Well, the enmity between Saudi Arabia and Iran - the leaders of the Sunni and the Shi'ite worlds - is nothing new, though it has been heating up recently. More significant, perhaps, was what Prince Mohammed had to say about Israel:
Another key—though sub rosa—member of Prince Mohammed’s alliance is Israel, a country about which Prince Mohammed did not have a bad word to say. In fact, when I asked him whether he believed the Jewish people have a right to a nation-state in at least part of their ancestral homeland, he said: “I believe that each people, anywhere, has a right to live in their peaceful nation. I believe the Palestinians and the Israelis have the right to have their own land.” According to the former U.S. peace negotiator Dennis Ross, moderate Arab leaders have spoken of the reality of Israel’s existence, but acknowledgement of any sort of “right” to Jewish ancestral land has been a red line no leader has crossed until now.

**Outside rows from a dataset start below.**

trigonal Co2RhAl3 in No. 164 by PBEsol -> E_form -0.76 eV atom⁻¹
tetragonal GaAl2PN4 in No. 121 by PET-OMat-S (machine-learned potential) -> E_form -0.58 eV atom⁻¹
tetragonal ZrRuNiSi2 in No. 119 by WC (remark: doubtful: it includes the strain energy of another functional's geometry) -> E_form -0.82 eV atom⁻¹
tetragonal ordered In0.25Al0.75P in No. 121 by PET-OMAD-S (machine-learned potential) -> E_form -0.47 eV atom⁻¹
CdZnSSe in R3m by PBEsol -> E_form -0.61 eV atom⁻¹
hexagonal YAgSn in No. 186 by r2SCAN -> E_form -0.68 eV atom⁻¹
tetragonal ordered PbMo0.5W0.5O4 in No. 82 by PBEsol -> E_form -1.92 eV atom⁻¹
trigonal Y3MgTl2 in No. 164 by LAK (remark: doubtful: it includes the strain energy of another functional's geometry) -> E_form -0.23 eV atom⁻¹
trigonal TaW2 in No. 164 by LDA (remark: doubtful: it includes the strain energy of another functional's geometry) -> E_form -0.09 eV atom⁻¹
cubic Ba2MgWS6 in No. 225 by AM05 -> E_form -1.17 eV atom⁻¹
hexagonal Nb3VN4 in No. 187 by PBE (remark: doubtful: it includes the strain energy of another functional's geometry) -> E_form -1.27 eV atom⁻¹
MgZn2Te3 in I-4m2 by PBE+D3 -> E_form -0.56 eV atom⁻¹
AlB2-type tantalum diboride by LDA (remark: doubtful: it includes the strain energy of another functional's geometry) -> E_form -0.78 eV atom⁻¹ [observed: formation enthalpy -50 kcal/mol (298 K)]
Al2GaP2As in I-4m2 by LDA (remark: doubtful: it includes the strain energy of another functional's geometry) -> E_form -0.49 eV atom⁻¹
defect chalcopyrite CdAl2S4 in I-4 by PET-OMat-S (machine-learned potential) -> E_form -0.98 eV atom⁻¹
hexagonal tantalum monophosphide (TaP) in No. 187 by PBEsol -> E_form -1.03 eV atom⁻¹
First-principles data

Task: estimate the HSE06 on r2SCAN geometries result for an O atom (bonded to 1 In and 2 Ga; 3.96 Å from the defect) at an O vacancy (charge +2; the missing O was bonded to 1 In, 1 Ga and 1 Zn; nearest metals Zn at 2.0 Å, In at 2.3 Å, Ga at 2.9 Å, Zn at 3.2 Å and Ga at 3.3 Å) in amorphous InGaZnO4 of low density (4.75 g/cm³) (remark: such values missed their lab check; a learned potential made the glass).
Answer: ¹⁷O quadrupolar coupling constant C_Q 3.87 MHz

Calculated properties

At the ωB97M-V//ωB97X-D3(BJ) level, the gas-phase reaction MoO2Br2 + SiF(OSiH3)3 → MoO(OSi(OSiH3)3)Br2F (second reactant: a molecular model of a fluoride; surface modeled: silica) (remark: not checked against measurements; the new group bends back onto the metal, which a surface may not allow) shows a reaction enthalpy ΔH_r (298 K) of -2.1 kJ mol⁻¹, a reaction free energy ΔG at 100 °C and 1 bar of 74.8 kJ mol⁻¹, a reaction free energy ΔG at 200 °C and 1 bar of 95.3 kJ mol⁻¹, a reaction free energy ΔG at 300 °C and 1 bar of 115.6 kJ mol⁻¹ and a reaction free energy ΔG at 400 °C and 1 bar of 135.6 kJ mol⁻¹.
According to r2SCAN+rVV10, N2H4 adsorbed on H-terminated Si(100)-(2×1) with one H per dimer atom (undissociated, 0.85 molecules/nm²) has an adsorption-induced deformation energy of the surface of 0.01 eV, an adsorbate preparation energy of -0.01 eV, an adsorbate-surface interaction energy relative to the deformed fragments of -0.31 eV, a nonlocal vdW term of the adsorption energy of -0.16 eV, an adsorption-induced change in zero-point energy of 0.03 eV and a maximum adsorbate vibrational wavenumber (harmonic approximation) of 3532 1/cm.
According to GGA-PBEsol, Re_Al in ruthenium aluminide (RuAl) (Pm-3m, no. 221) (remark: not checked against measurements) has a ΔE_f relative to the most stable Re site (Ru-rich limit set by E_f = 0 for a native defect) of 0.00 eV, a ΔE_f relative to the most stable Re site (Al-rich limit set by E_f = 0 for a native defect) of 0.00 eV and a formation energy relative to the most stable Re site, at the midpoint of the chemical potential range of 0.00 eV.
According to HSE06 + Boltzmann transport with a constant mean free path, Ni3Ti-type TiPt3 (at the r2SCAN equilibrium geometry) (remark: the same calculation in r2SCAN missed its lab check) has an ordinary R_H (B ∥ a, B → 0, 295 K) of -9.85 ×10⁻¹⁰ m³/C, a low-field ordinary R_H (295 K, H ∥ c) of 81.9 ×10⁻¹⁰ m³/C and a direction-averaged ordinary low-field Hall coefficient R_H at 295 K (negative for electrons) of 20.7 ×10⁻¹⁰ m³/C.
Computed values

Pt2BiSb (space group P-6m2), neutral Bi-on-Sb antisite, 32-atom cell
functional: hybrid DFT (HSE06)
density of states within about 0.4 eV of the Fermi level: 0.424 states/eV per atom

MgCu2-type PuAl2
functional: WC
remark: not the ground state
mean density of states in a window of roughly ±0.2 eV centred on EF: 1.890 states/eV per atom
spin polarisation near the Fermi level: 75.48 %
largest on-site spin moment: 4.962 Bohr magnetons

Br3F (Cmc2_1, no. 36), under 4 GPa
functional: optPBE-vdW
calculated Eg: 0.91 eV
Calculated properties

crystal  space group  case  functional  remark  harmonic average of the effective mass of holes over crystal directions [m₀]  observed
PbBi₂Sb₂Te₇  P3m1, trigonal  -  LDA  doubtful: the gap is so narrow that the bands may be inverted  0.064  -
21R-SiC  R3m  +1.5% biaxial strain in the (11-20) plane  r2SCAN  -  0.629  unstrained SiC (6H, P63mc): hole mass 1 m_e (single overall value)
orthorhombic GeS  Pnma  +1.2% biaxial strain in the (100) plane  revPBE  -  0.477  unstrained GeS (orthorhombic layered, Pnma): hole mass 2.44 m_e (along c, 77 K, ARPES)
cubic perovskite SnTiO₃  -  -  RPBE  -  0.349  -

Calculated properties

## Ru(PF$_2$)_ads on ruthenium (0001)
rev-vdW-DF2 results
shortest bond from adsorbate Ru to surface Ru: 2.38 Å
shortest bond from adsorbate P to surface Ru: 2.27 Å
Ru-P bond length within the adsorbate: 2.28 Å
longest F-P bond length within the adsorbate: 1.63 Å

Computed values

Calculations on an O atom (neighbours Ga at 1.91 Å (which has 5 O), In at 2.10 Å (5 O), In at 2.17 Å (6 O); 2.4 Å from the defect) at an O vacancy holding one H (charge +1; as H on metal; the missing O was bonded to 1 In and 3 Ga; nearest metals Ga at 2.0 Å, Ga at 2.3 Å, Ga at 2.4 Å, In at 2.5 Å and Ga at 3.7 Å) in amorphous InGaZnO4 with LAK on r2SCAN geometries (remark: such values missed their lab check; a learned potential made the glass) yield a ¹⁷O C_Q of 5.93 MHz and a quadrupolar asymmetry parameter η_Q of 0.18.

First-principles data

compound & space group & system & functional & remark & result \\
\hline
Gd2SSe2 & P-6m2 & - & MACE-MPA-0 (machine-learned potential) & without LO-TO splitting & highest optical phonon frequency at Γ 344 cm-1 \\
TiPt2S2Se4 & - & sheet & DFT (r2SCAN) & - & computed min. direct gap 0.934 eV \\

Calculated properties

1. Ga8Bi3Sb5 [Pm, #6]: r2SCAN+rVV10, with independent particles extinction coefficient k of the film at 365 nm 3.24, optical constant n of the film at a wavelength of 365 nm 3.21
2. HfTa2Sb [Cmcm, #63]: GGA-PBEsol net magnetic moment μ 0.00 μB per atom
3. (010)-oriented Hf4TaReTe4 surface [Cmmm, #65]: r2SCAN+rVV10 electron work function 3.83 eV
4. Rh2TeO6 [Pnnm, #58]: r²SCAN density ρ 7.32 g/cc, energy of cohesion 4.35 eV atom⁻¹
5. InGe3Te [R-3m, #166]: r2SCAN+rVV10 calculated energy band gap 0.08 eV
6. BeB2O4 [P-1, #2]: r²SCAN modulus of rigidity (G) 167 GPa, E-modulus 414 GPa
7. Fe4Co3 [I4/mmm, #139]: r²SCAN modulus of rigidity (G) 110 GPa, E-modulus 279 GPa
8. YCo4Sn3Sb9 [R3, #146]: HSE calculated smallest direct gap 0.64 eV
9. TlInSe2 [R-3m, #166]: phonons at Γ and the response to a field (r2SCAN+rVV10) static relative permittivity supplied to AMSET 34.9, effective energy of the polar optical phonons 18 meV
10. LiInSi [P63mc, #186], temperature: 300: r2SCAN+rVV10 r2SCAN-BTE phonon thermal conductivity at 300 K, maximised over all directions 6.79 W/mK, Tr(κL)/3 of the isotopically pure material at 300 K (BTE, r2SCAN functional) 5.34 W/mK, Γ_4ph/Γ_total of heat-carrying phonons (r2SCAN+vdW, 300 K) 13 %, phonon mean free path at 50% cumulative lattice thermal conductivity at 300 K (BTE, r2SCAN) 83.4 nm, a-axis lattice thermal conductivity at 300 K (r2SCAN, phonon BTE) 4.59 W/mK, lattice contribution to the thermal conductivity along b at 300 K (Boltzmann transport, r2SCAN meta-GGA) 4.59 W/mK
11. YRu2Si2 [I4/mmm, #139]: r2SCAN+rVV10 current spin polarisation (positive for majority spin) 0.00 %, root-mean-square Fermi speed ⟨v_F²⟩^(1/2) 5.88 10⁵ m/s, lowest intraband plasma frequency over all polarization directions 4.28 eV, resistivity–mean free path product 13.2 10⁻¹⁶ Ω m², product of bulk resistivity and mean free path along the most favourable axis 9.8 10⁻¹⁶ Ω m², ρλ along the worst axis 16.0 10⁻¹⁶ Ω m²
12. (120)-oriented ZnBe4Te5 surface [I-4, #82]: r2SCAN+rVV10 ionisation energy 5.50 eV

First-principles data

Calculations on CsNa2HSe2 (I4mm, #107) with PBE yield a V/N of 28 A^3/atom.

With r2SCAN+rVV10, we obtain for TlF (Cmcm, #63) a mass density of 7.39 g/cm3, an energy above the lowest-energy combination of other phases of 59 meV/atom and an atomization energy per atom of 3.45 eV per atom. Measurements on TlF (Pbcm) find a density of 8.23 g/cm³ (277 K) and a cohesive energy of 582 kJ/mol (heats of formation).

With r2SCAN, we obtain for LiLu3O4 (Pm-3m, #221) a net magnetization of 0.0 Bohr magnetons per atom.

Calculations on Cs3AuHg (R3c, #161) with r2SCAN yield a computed band gap of 0.0 eV.

With r2SCAN, we obtain for SnO2 (I4/m, #87) a ΔHf of -1.8 eV per atom. Measurements on SnO2 (P42/mnm) find a formation enthalpy of -1.995 eV/atom (298 K).

With r2SCAN, we obtain for CsLuS2 (P63/mmc, #194) a mass density of 5.56 g/cm3 and an atomization energy per atom of 4.82 eV per atom.

Calculations on OsAsP (Pmn21, #31) with r2SCAN yield a net magnetization of 0.0 Bohr magnetons per atom.

Calculations on LiZnPO4 (Pnma, #62) with r2SCAN yield a mass density of 3.95 g/cm3, an energy above the lowest-energy combination of other phases of 23 meV/atom and an atomization energy per atom of 4.85 eV per atom.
DFT results

formula & symmetry & theory & density [g/cm³] & cohesive energy [eV/atom] & states at Fermi level [per eV per atom] \\
\hline
MgZr$_2$In$_7$ & P4/mmm, tetragonal & r2SCAN meta-GGA & 7.48 & 3.24 & 0.43 \\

Computed values

r2SCAN run on monoclinic La1 Li3 P1 Sb1 [P2/m] finished: net spin moment = 0.00 μ_B/atom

| crystal | space group | system | experiment | functional | remark | result |
|---|---|---|---|---|---|---|
| Ba3Fe2O6 | I4/mmm | - | - | LDA | - | spin polarization near E_F -44.62 %; maximum spin magnetic moment on a single atom 3.238 μB |
| ordered Mg0.5Zn0.5O | P-4m2 | +0.5% (001) biaxial strain | Mg0.5Zn0.5O (alloy, P63mc): band gap = 4.5 eV (film) | PBE | - | theoretical direct gap E_g,dir 1.905 eV |
| ordered SrBiO2Br0.5Cl0.5 | Amm2 | -0.75% (001) biaxial strain | - | PBE | - | distance from strontium to the furthest atom in its first coordination sphere 2.498 angstrom; out-of-plane strain normal to (001) 0.583 % |
| Lu2AsPO8 | I-4m2 | -1.6% (100) biaxial strain | - | PBEsol | - | mean in-plane stress (negative in compression) -6.812 GPa |
| ScGe2SbTe5 | P3m1 | +1% (0001) biaxial strain | - | rev-vdW-DF2 | - | hole conductivity effective mass (directional harmonic mean) 0.128 m0; strain energy 1.380 meV/atom; mean in-plane stress (negative in compression) 0.788 GPa |
| rock-salt hafnium carbide | - | - | bulk modulus = 241 GPa (298 K) | PBEsol | - | B_0 255 GPa |
| TiAu2 | I4/mmm | +1.6% (001) biaxial strain | - | PBEsol | without LO-TO splitting | maximum zone-center phonon frequency (no LO-TO splitting) 229 cm⁻¹ |
| Pb2SnTiO6 | P4/mmm | - | - | LDA | doubtful | electron effective mass m* 0.68 m0 |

DFT results

formula & symmetry & system & lab value & method & result \\
\hline
O$_{12}$Sc$_{6}$W & R$\bar{3}$, #148 & - & volume = 11.66 Å³/atom (diffraction) & HISS & mean atomic volume 11.2 A^3/atom \\
NaSrAlH6 & F-43m & +1.5% shear strain between [001] and [110] & - & r2SCAN & strain energy 0.208 meV per atom; τ$_{shear}$ 0.397 GPa \\
digallium pentatelluride (Ga$_{2}$Te$_{5}$) & I4/m, #87 & +1.2% shear strain between [001] and [110] & - & r2SCAN & strain energy 0.232 meV per atom; τ$_{shear}$ 0.188 GPa \\
O$_{6}$RuScSr$_{2}$ & Fm$\bar{3}$m, #225 & on the lattice of Ba2ScRuO6 & - & HSEsol & calculated band gap 1.78 eV \\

First-principles data

According to r2SCAN+rVV10, a film of trigonal AgScSe<sub>2</sub>(0001) on orthorhombic Ta<sub>3</sub>N<sub>5</sub>(001) has a work of separation of 1.35 J/m², a shortest distance across of 2.18 Å and an interface dipole of -0.316 eV. According to r2SCAN+rVV10, a film of fcc Au(110) on orthorhombic antiperovskite Sr<sub>3</sub>SiO(100) (remark: this method failed a lab check: work of separation) has a work of separation of 2.26 J/m². At the r2SCAN+rVV10 level, a film of cubic YPd<sub>3</sub>(110) on cubic Mg<sub>2</sub>Ge(110), lattice match 3 (remark: this method failed a lab check: work of separation) shows a work of separation of 2.84 J/m². At the r2SCAN+rVV10 level, a film of cubic HfN(100) on cubic GaSb(110) (remark: this method failed a lab check: work of separation) shows a work of separation of 1.50 J/m².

First-principles data

Cu1 F6 Mg2 (space group Cmce, No. 64)
functional: r2SCAN meta-GGA
magnetisation: 0.12 T

S2 Te1 Ti2 (space group P21/m, No. 11)
functional: r2SCAN meta-GGA
magnetisation: 0.026 T
spin polarisation at Fermi level: -8 %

compound; symmetry; system; measured; method; remark; result
Cd3ZrSe2Cl6; P2; -; -; r²SCAN; -; mean electron effective mass 0.41 m_e
ordered Na₀.₅Li₀.₅VO₃; R3, No. 146; -; -; r²SCAN; -; net magnetic moment 0.00 μB/atom
Hf₂N₂Se; P6₃/mmc, No. 194; -; -; HSE06; -; computed least direct gap 2.83 eV
LiSc₂SbO₆; R3, No. 146; -; -; G0W0@r2SCAN (with r2SCAN's spin-orbit coupling added); -; "computed least direct gap by G0W0 with spin-orbit coupling 6.63 eV; computed excess of the least direct gap over the band gap by G0W0 with spin-orbit coupling 0.12 eV"
CaPb3I8; R-3m; -; -; HSE06; -; computed band gap 3.03 eV
K₂TiO₃; Cmcm, No. 63; -; -; HSE06; -; computed band gap 5.18 eV
YPt₅P; P4/mmm, No. 123; -; -; r²SCAN; -; "density 15.82 g/cm³; states at Fermi level 0.22 per eV per atom"
MgHf₃N₄; Pm3̄m, No. 221; -; -; r2SCAN, from the optical spectrum; -; plasma energy of the free electrons 6.70 eV
SrP₃; C2/m, No. 12; -; -; HSE06; -; computed band gap 0.26 eV
KNaCdO2; C2/c; -; -; DD-r2SCANH with spin-orbit coupling; -; computed band gap 3.84 eV
HgInAlS₄; I4̄, No. 82; -; -; r2SCAN, averaged at 300 K; -; mean hole mass 1.77 mₑ
Ti₂PTe₂; R3̄m, No. 166; -; resistivity = 114 μΩ cm (rhombohedral tetradymite type, single crystal, in the basal plane, 300 K, four-point ac resistivity); PBEsol; -; phonon-limited resistivity at 300 K 43.6 μΩ cm
CaSiH; R3̄m, No. 166; -; -; r²SCAN; -; computed band gap 0.00 eV
SrMgBe2H8; P-3; -; -; r2SCAN+rVV10; -; formation energy -0.36 eV/atom
Ba₂Zn₃Se; R3̄m, No. 166; wavelength: 633, thickness: 10; -; PBE; -; "least plasma energy over polarisations 0.47 eV; reflectance at 633 nm 51 %; plasmonic quality −ε1/ε2 at 633 nm 0.08; lightness L* 73; redness a* 0.00; yellowness b* 21"
SbCN₃; R3̄c, No. 167; -; -; HSE06; -; "computed least direct gap 2.54 eV; density 6.13 g/cm³; energy above competing phases 426 meV/atom"
Cs₂MoO₂F₄; Cm, No. 8; -; -; r²SCAN; -; net magnetic moment 0.00 μB/atom
BeI₂Cl₄; P4̄, No. 81; -; -; rev-vdW-DF2; -; computed band gap 1.99 eV
CsMg₂BiH₂; P3̄m1, No. 164; -; -; G0W0 with spin-orbit coupling; -; computed band gap 1.96 eV
PdH; P42/mmc; -; PdH (Fm-3m): volume = 8.12 Å³/atom (diffraction); r²SCAN; -; volume 9.4 Å³/atom
Sc₃RuC₄; Immm, No. 71; -; -; LDA; -; "density 5.38 g/cm³; states at Fermi level 0.35 per eV per atom"
ThTe2BrCl; P-1; -; -; an independent-particle absorption spectrum (r2SCAN+D4, shifted to HSE06's gap); by direct transitions alone, 1.07 eV above the indirect gap; photon energy at which absorption reaches 1 per μm 1.84 eV
Pb2SnF6; Aem2; -; -; r²SCAN; -; static dielectric constant 28.8
K₂AuP; Cmcm, No. 63; -; -; r2SCAN+rVV10; -; net magnetic moment 0.00 μB/atom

Lee Smith suggests that Mohammed bin Salman [MBS] would be wise to embrace Israel not just for reasons of realpolitik. The poison of antisemitism, which so profoundly colours Middle Eastern culture, renders those in its grip unable to function effectively since their view of the world is so fundamentally irrational:
While Hitler comparisons are rarely advisable, MBS’s analogy underscores the fact that he sees the nature of the Iranian region very differently than another world leader Jeffrey Goldberg interviewed, several times in fact—former President Barack Obama. Shortly after the Obama White House struck the nuclear agreement with Iran in July 2015, Goldberg pressed Obama on the Iranian regime’s anti-Semitism. Obama saw it as functional.
“The fact that you are anti-Semitic, or racist, doesn’t preclude you from being interested in survival,” said Obama. “It doesn’t preclude you from being rational about the need to keep your economy afloat; it doesn’t preclude you from making strategic decisions about how you stay in power; and so the fact that the supreme leader is anti-Semitic doesn’t mean that this overrides all of his other considerations.”
It didn’t take impoverished Iranians protesting against the economy their leaders had pillaged to show that Obama was fundamentally wrong about the nature of the regime — and about one of the chief ideological weapons that it cultivates. Anti-Semitism and reason cannot exist side by side because anti-Semitism is the precise form that unreason takes in modern politics.
The criticism of anti-Semitism typically focuses on the damage that it does to Jews, but that’s only one part of the equation. The other concern is what it does to those who are afflicted by anti-Semitism, non-Jews, by turning them into stark raving lunatics who are incapable of understanding the world and thus acting in it rationally. If you believe that one percent of the world’s population controls global wealth, communications, and even the weather, it becomes increasingly difficult to function. When an entire society adopts this as a worldview, it’s over. “The Jews control the weather” is not a starting point from which anyone makes progress....
Thus, the Iranian threat isn’t just military, but is also cultural. That’s why MBS is in a rush to undo the post-1979 regional order, represented now by the obscurantist regime in Tehran that courts war not simply with Israel, but with all of its neighbors, from the Persian Gulf to the eastern Mediterranean. To keep Saudi Arabia moving headlong in the other direction, the future, the logical move for a man who keeps shocking the system is to embrace Israel. By establishing normal relations with the Jewish state, MBS would be enshrining his vision for a normal Saudi Arabia.
It depends upon the kind of anti-Jewish prejudice one is dealing with and the hold it has upon the individual in question. An example of someone who was prejudiced and who successfully exploited anti-Semitism was Karl Lueger, a relatively successful mayor of late nineteenth century Vienna who famously said: Wer Jude ist, bestimme ich (I decide who is a Jew
Posted by: Paul | April 05, 2018 at 11:42 AM
Yes, there are genuine anti-Semites and others who, conscientiously,in pursuit of precise goals, use anti-Semitism as a tool.